PARENTS are worried $200,000 allocated for a safe crossing on Guildford Road could be sabotaged because of a funding stoush on Bayswater council

The road is so dangerous to cross that several parents refuse to walk their kids to local schools and are driving instead, despite the short distance.

Karen Bedell crosses Guildford Road six times a day to walk her daughter and son to St Columba’s primary school and pre-kindy.

“I must admit it’s an absolute nightmare to cross, but I want my kids to get some exercise and walk to school,” she says.

“You’re perched on a tiny median strip and trucks and cars are shooting by. It’s not ideal.

“There used to be a lollipop man on Guildford Road but he was removed about five years ago because it was so dangerous.

“I refuse to make a five-minute car journey when we live so close by.”

“There used to be a lollipop man on Guildford Road but he was removed about five years ago because it was so dangerous.”

Cr Mike Anderton is fuming the council pledged the crossing money to the WA main roads department, saying it’s a state government responsibility. Numerous attempts to win state funding for the project, including a petition to the parliament in 2010, had failed.

In 2013 the department rejected a request from the primary school, claiming not enough people would use a crossing.

“I was shocked to hear that we had pledged $200,000 to the state government, on the eve of the budget, to do work they should be paying for,” he fumed.

He tried but failed to remove the funding from the budget but parents remain nervous as he’s intimated he’ll seek a formal rescission.

Bayswater primary P&C president Stephanie Baily says children’s safety comes before council and state government funding spats.

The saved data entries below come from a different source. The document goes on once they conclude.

# Machine-learning estimates for possibly hypothetical materials (not simulated directly)

ML-r²SCAN+rVV10 run on Y3Pt2In3 (P-62m) finished: plasma frequency = 4.25 eV
ML-r2SCAN run on Ti2NbTc3 (100) (Cmmm) finished: work function = 4.53 eV
ML-r²SCAN+rVV10 run on 2L-Bi2TeSe2 (remark: this method failed a lab check) finished: work of separation = 0.291 J/m²
ML-HSE06 run on glassy Si0.84Ti0.11Ta0.05O1.21N0.544 (remark: a learned potential made the glass) finished: predicted gap with tail states = 3.15 eV
ML-r²SCAN with HSE06's shift run on glassy Ge8As84P8 (remark: a learned potential made the glass; this method failed a lab check) finished: predicted Tauc gap = 0.89 eV
ML-r2SCAN run on glassy (SiO2)0.467(MgO)0.422(Sc2O3)0.111 (remark: a learned potential made the glass) finished: formation energy = -3.08 eV/atom
an ML model of a dielectric-dependent hybrid + spin-orbit coupling run on LaAlxSc1−xO3 (x = 0.75)/BaxPb1−xSnO3 (x = 0.5) heterostructure (substrate: KTaO3(001)) (remark: this method failed a lab check) finished: hole barrier from the first layer into the second = -0.10 eV
ML-r²SCAN+rVV10 with HSE06 band edges run on tetragonal Ga2Te5(101) on top of cubic Si(110), coincidence cell 2 finished: valence offset (film less substrate) = -0.29 eV
ML-r²SCAN with HSE06 band edges run on CdGa4As4S (R3m), O(As) defect, at the defect's most favorable μ limit (remark: further charges may be stable) finished: formation energy with Fermi level in mid gap = 1.92 eV
ML-r²SCAN+rVV10 run on 2L-KC3H3S3 (remark: this method failed a lab check) finished: work of separation = 0.219 J/m²
an ML model of a dielectric-dependent hybrid + spin-orbit coupling run on Ba0.5Pb0.5Hf0.75Sn0.25O3/PbHfO3 heterostructure (substrate: GdScO3(001)) (remark: this method failed a lab check) finished: electron barrier from the first layer into the second = -0.55 eV
ML-r2SCAN run on KTlSb4Te (R-3m) finished: energy of formation = -0.27 eV/atom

# Values estimated by a neural network for known or invented materials (not calculations)

## hexagonal K₂GeF₆(101̄1) surface in P6₃mc
ML-r²SCAN results
surface energy: 0.27 J/m²

## tetragonal Ag₂AuTaTe₄(211) surface in P4̄2m
ML-r²SCAN+rVV10 results
surface energy: 0.53 J/m²

## orthorhombic CdSiSe₂S(021) surface in C222₁
ML-r²SCAN results
surface energy: 0.34 J/m²

## hexagonal Zr₅Zn₃(0001) surface in P6₃/mcm
ML-DFT-LDA results
surface energy: 1.86 J/m²

## tetragonal LuAcCo₂C₂(110) surface in P4̄m2
ML-r²SCAN results
surface energy: 1.54 J/m²

## cubic Fr₂AgBiCl₆(110) surface in Fm3̄m
ML-r²SCAN+rVV10 results
surface energy: 0.31 J/m²

## Zr2Se2S in Immm, (120) surface
ML-r²SCAN results
surface energy: 0.47 J/m²

## trigonal ordered NaSe₀.₅S₀.₅(101̄5) surface in P3̄m1
ML-r²SCAN+rVV10 results
surface energy: 0.41 J/m²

Within ML-r²SCAN+U, Rb4Fe4BrCl7F4 [P4/mmm] is found to have a CB1–CB2 separation within the CBM spin channel of 0.0 eV.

Output of a DFT surrogate

Pt6Cr3Al6Ca [P4/mmm]; ML-r²SCAN; modulus of rigidity (G) 61 GPa
ordered MgTe0.75Se0.25 [I-42m]; ML-r2SCAN+rVV10; modulus of rigidity (G) 13.9 GPa
NbMgC2 [P63/mmc]; ML-r²SCAN; modulus of rigidity (G) 104 GPa
Pd4GaSr [F-43m]; ML-r²SCAN; modulus of rigidity (G) 29.4 GPa
BiBa4Te2 [I41/amd]; ML-r2SCAN+rVV10; modulus of rigidity (G) 11.5 GPa
Y3SmSe4F4 [Pm]; ML-r²SCAN; modulus of rigidity (G) 41.4 GPa
PbGe2Te4 [R-3m]; ML-r²SCAN; modulus of rigidity (G) 9.6 GPa
GaSi3C3N [Pc]; ML-r²SCAN; modulus of rigidity (G) 180 GPa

Predictions of a model fitted to DFT for materials that may not exist:

Calculations on MoGdN3 (No. 15) with ML-r2SCAN yield a high-frequency relative permittivity of 7.28.

Calculations on MoYS3 (No. 148) with ML-HSE06 yield a high-frequency relative permittivity of 8.2.

With ML-r2SCAN, we obtain for Cu2HgSiAgTe3 (No. 8) a high-frequency relative permittivity of 14.0.

With ML-r2SCAN, we obtain for BaGa2GeSe6 (P1) an electronic part of the relative permittivity at the r²SCAN level of 6.41.

Calculations on Th2LiRb3S6 (No. 12) with ML-HSE06 yield a high-frequency relative permittivity of 4.19.

With ML-r²SCAN and HSE06, we obtain for Fe2Pr2O3Se2 (No. 139) a high-frequency relative permittivity of 5.84.

With ML-HSE06, we obtain for MnZn3O4 (No. 31) a high-frequency relative permittivity of 3.84.

Calculations on Cs2SeO4 (No. 62) with ML-HSE06 yield a high-frequency relative permittivity of 2.48.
Estimates, from a fitted model

# ML-estimated formation energy [eV/atom]
Re3Te7Cl7, -0.48
LuPd5, -0.51
CuAs2, -0.07
Sc0.2Ga0.8N, -0.96
TiCa3SeS4, -2.04
EuSb2ClO4 (P4/mmm, No. 123), -2.13
GaH3O3, -1.48
Sc7N3, -1.37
Ba3Au3Ge2 (space group Cmcm, no. 63) by ML-DFT (r2SCAN) => reflectance (550 nm) 46 %
CoS (space group P63/mmc, no. 194) by ML-DFT (r2SCAN) => reflectance (550 nm) 53 %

Estimates, from a fitted model

# ML-estimated bandgap [eV]; ML-estimated room-temperature thermal conductivity [W/(m K)]; ML-estimated atomic volume [Å³]; ML-estimated enthalpy of formation from the elements [eV/at.]; ML-estimated Debye temperature [K]
AlN0.96C0.04, 5.9 77 10.4 -1.60 966
N0.5As0.5I3, 1.8 0.73 40 0.09 102
Ni3CsPd2O6, 1.4 4.3 14.8 -1.08 270
KSrPSe4, 2.8 1.0 30 -1.16 179
EuHgGeS4, 2.3 1.1 24 -1.04 211
Cs0.8Zn4In5Tl0.2Te12, 1.6 1.0 33 -0.51 165
Cs2KIBr2, 6.0 0.65 43 -1.97 130
CsScSe2, 2.4 1.4 29 -1.84 226
SrZrS0.5Se2.5, 1.5 1.1 26 -1.89 247
Lu0.66Yb0.34VO4, 3.6 4.9 12.9 -3.16 414
Li0.85Na0.15CaAs, 1.7 2.8 21 -1.12 370
Hf0.2SrTi0.8O3, 3.3 4.8 12.2 -3.50 497
Eu0.16Zn0.84Te, 1.8 1.8 29 -0.77 193
Sr2.6Ca0.4AlAs3, 1.3 1.1 28 -1.17 263
Ho3Al5O12, 6.5 9 10.7 -3.67 638
BaGa2Te4, 1.4 1.1 35 -0.92 167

Properties predicted by machine learning for materials that may not exist (not simulated directly)

formula  space group  system  theory  remark  result
Cd3Ga2Ge2As2P2S4  Pc  -  ML-r2SCAN  -  G 29 GPa
amorphous Sb₆₃Ga₁₀S₁₉Y₈  -  -  ML-r2SCAN+rVV10  a learned potential made the glass  density 5.5 g/cc
Ba2HgBiP  P21/m  -  ML-r2SCAN  -  ε_s 23
amorphous Ge₁₀As₆Se₆₆S₁₈  -  -  ML-r2SCAN with HSE06's shift  a learned potential made the glass; this method failed a lab check  estimated Tauc band gap 1.7 eV
(012) Co4 Hf2 Nb3 Y4 Zn1 surface  Fmm2, orthorhombic  -  ML-r2SCAN  -  WF 3.5 eV
amorphous 61.1HfO₂–25Y₂O₃–8.3Al₂O₃–5.6Ta₂O₅ (mol%)  -  -  ML-r2SCAN+rVV10  a learned potential made the glass  per-atom formation energy -3.7 eV per atom
crystalline Mo₃WN₄/a-ZrO₂  -  -  ML-r2SCAN  a learned potential made the glass; this method failed a lab check  metal gate effective work function 4.0 eV
(110) Nb1 O7 Sc1 Y2 surface  Imma, orthorhombic  -  ML-r2SCAN  -  specific surface energy 1.1 J m-2
F28H18As6  P-1  -  ML-r2SCAN+rVV10  -  m_e* 4 mₑ
Al2Si2O7  P-31m  (2-1-12) surface, from the bulk band edges  ML-HSE06  -  VBM depth below vacuum 9.4 eV
BiScO₃/LaSc₀.₅Ga₀.₅O₃ heterostructure on Sr₀.₅Pb₀.₅TiO₃(001)  -  -  an ML model of a dielectric-dependent hybrid + SOC  this method failed a lab check  ΔE_v (BiScO₃ relative to LaGa₀.₅Sc₀.₅O₃) 1.0 eV
PdAs2 on 3C-SiC(001)  -  -  ML-r2SCAN  -  interfacial energy 1.5 J m-2
crystalline Zr₃ScC₄/a-HfO₂  -  -  ML-r2SCAN  a learned potential made the glass; this method failed a lab check  metal gate effective work function 3.5 eV
MgCoAlO4  Imma  -  ML-r2SCAN+U  -  estimated VBM–CBM gap 2.8 eV
Cr₃Mo/a-Al₂O₃  -  -  ML-r2SCAN  a learned potential made the glass  W_sep (unrelaxed) 2.5 J m-2
Ag₃Sn/AlGaSb₂(110) Schottky junction  -  -  ML-r2SCAN  -  interfacial energy 0.6 J m-2
InBO₃(10-14) (R-3c) with a CaZrO₃(010) (Pnma) overlayer  -  -  ML-r2SCAN+rVV10 with HSE06 band edges  -  ΔE_v (CaZrO₃ relative to InBO₃) 0.4 eV
Sc6Ta5Hf3Be16  Amm2  (001) surface  ML-PBEsol  -  specific surface energy 1.7 J m-2
amorphous Si₀.₄₆Hf₀.₃P₀.₂₄O₁.₇₆N₀.₂₄  -  -  ML-r2SCAN+rVV10  a learned potential made the glass  Young's modulus (Y) 85 GPa
ZrBaW4  F-43m  -  ML-r2SCAN  -  G 43 GPa
Hf2PtSi4SbTe  Cmmm  -  ML-r2SCAN  -  bulk modulus B 105 GPa
K3 Na1 O7 V2  P6₃mc, hexagonal  V–Na antisite pair, charge: 0  ML-r2SCAN  -  energy required to interchange two atoms on nearby lattice sites 3.7 eV
Ag1 La1 O8 S2  P-1, triclinic  -  ML-r2SCAN  -  estimated VBM–CBM gap 4.1 eV
NaSbO3/SrHfO3 on LaGa0.25Sc0.75O3(001)  -  -  an ML model of a dielectric-dependent hybrid + SOC  this method failed a lab check  ΔE_c (SrHfO₃ relative to NaSbO₃) 3.7 eV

Predictions of a model fitted to DFT for known or invented materials.

compound	space group	theory	conduction spin splitting [meV]
K2O	R-3m	ML-r2SCAN + spin-orbit coupling	0.0
Al$_2$Br$_8$RbTl	R$\bar{3}$, no. 148	ML-r2SCAN + spin-orbit coupling	0.0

{"compound": "silver tin fluoride (Ag3SnF7)", "space_group": "#8", "method": "ML-r2SCAN+U", "remark": "without LO-TO splitting", "highest phonon wavenumber at q = 0 (without LO–TO splitting) [cm⁻¹]": 554}
{"compound": "rhombohedral Bi2Se3(0001) grown on cubic C(100)", "method": "ML-r2SCAN+rVV10", "remark": "this method failed a lab check", "work of separation (WoS) [J/m2]": 0.75}
{"compound": "calcium bismuth selenide (Ca5Bi2Se2)", "space_group": "#12", "method": "ML-r2SCAN+rVV10", "predicted band-gap energy [eV]": 0.76}
{"compound": "Rh dissolved in Cu at 900 K", "method": "ML-r2SCAN meta-GGA", "grain boundary segregation free energy [eV]": -0.13}
{"compound": "HfTe2S2", "space_group": "#176", "system": "absolute temperature 300 K", "method": "ML-r2SCAN+rVV10", "lattice thermal conductivity κl in the absence of isotopic disorder [W/m-K]": 3.18}
{"compound": "Sc-Cu-Au compound ScCu3Au2", "space_group": "#194", "system": "(11-20)-oriented surface", "method": "ML-r2SCAN meta-GGA", "specific surface energy [J/m2]": 1.38}
{"compound": "Ga7FeO12", "space_group": "P-1", "system": "(110) surface", "method": "ML-r2SCAN meta-GGA", "ionization potential (IP) [eV]": 6.50}
{"compound": "sodium gold telluride (Na4Au6Te5)", "space_group": "#190", "method": "ML-r2SCAN+rVV10", "hole effective mass [m0]": 0.77}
Q: What does ML-HSE06 on a learned potential's paths give for oxygen vacancy (v_O) diffusion in Ba5CaV4W2O22 (P-1) (ion charge: -2, path: the easiest)?
A: The migration barrier is 0.67 eV.

Q: What does ML-r2SCAN+rVV10 with HSE06 band edges give for the Ru(10-11)/1L MoSSe (Se side down) junction (remark: this method failed a lab check)?
A: The electron barrier is 0.98 eV.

Neural-network predictions for possibly hypothetical materials.

We ran ML-r2SCAN+rVV10 on a neutral B vacancy in Cs4B9Se9 (P-1, triclinic) (B-rich conditions) and found that its formation energy is 1.85 eV.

Approximate values from a learned model (not calculations):

ML-r²SCAN run on Zr6BCd2 (P-62m) finished: ħω_p = 2.9 eV
ML-r²SCAN+rVV10 run on trigonal PtSe2 (0001)/cubic Ge (100) (remark: this method failed a lab check) finished: work of separation (WoS) = 0.7 J/m2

“Just last week a bus driver pulled his bus across the lanes of traffic so that we could safely make it to the centre island,” a local mum recently wrote.

“This was after there had been three light changes without us successfully being able to make it to the middle.

“We would walk more often if it was safer to do so as the children really enjoy the experience.”

Ms Baily plans to write to WA transport minister Dean Nalder to keep pressure on the government to approve the crossing.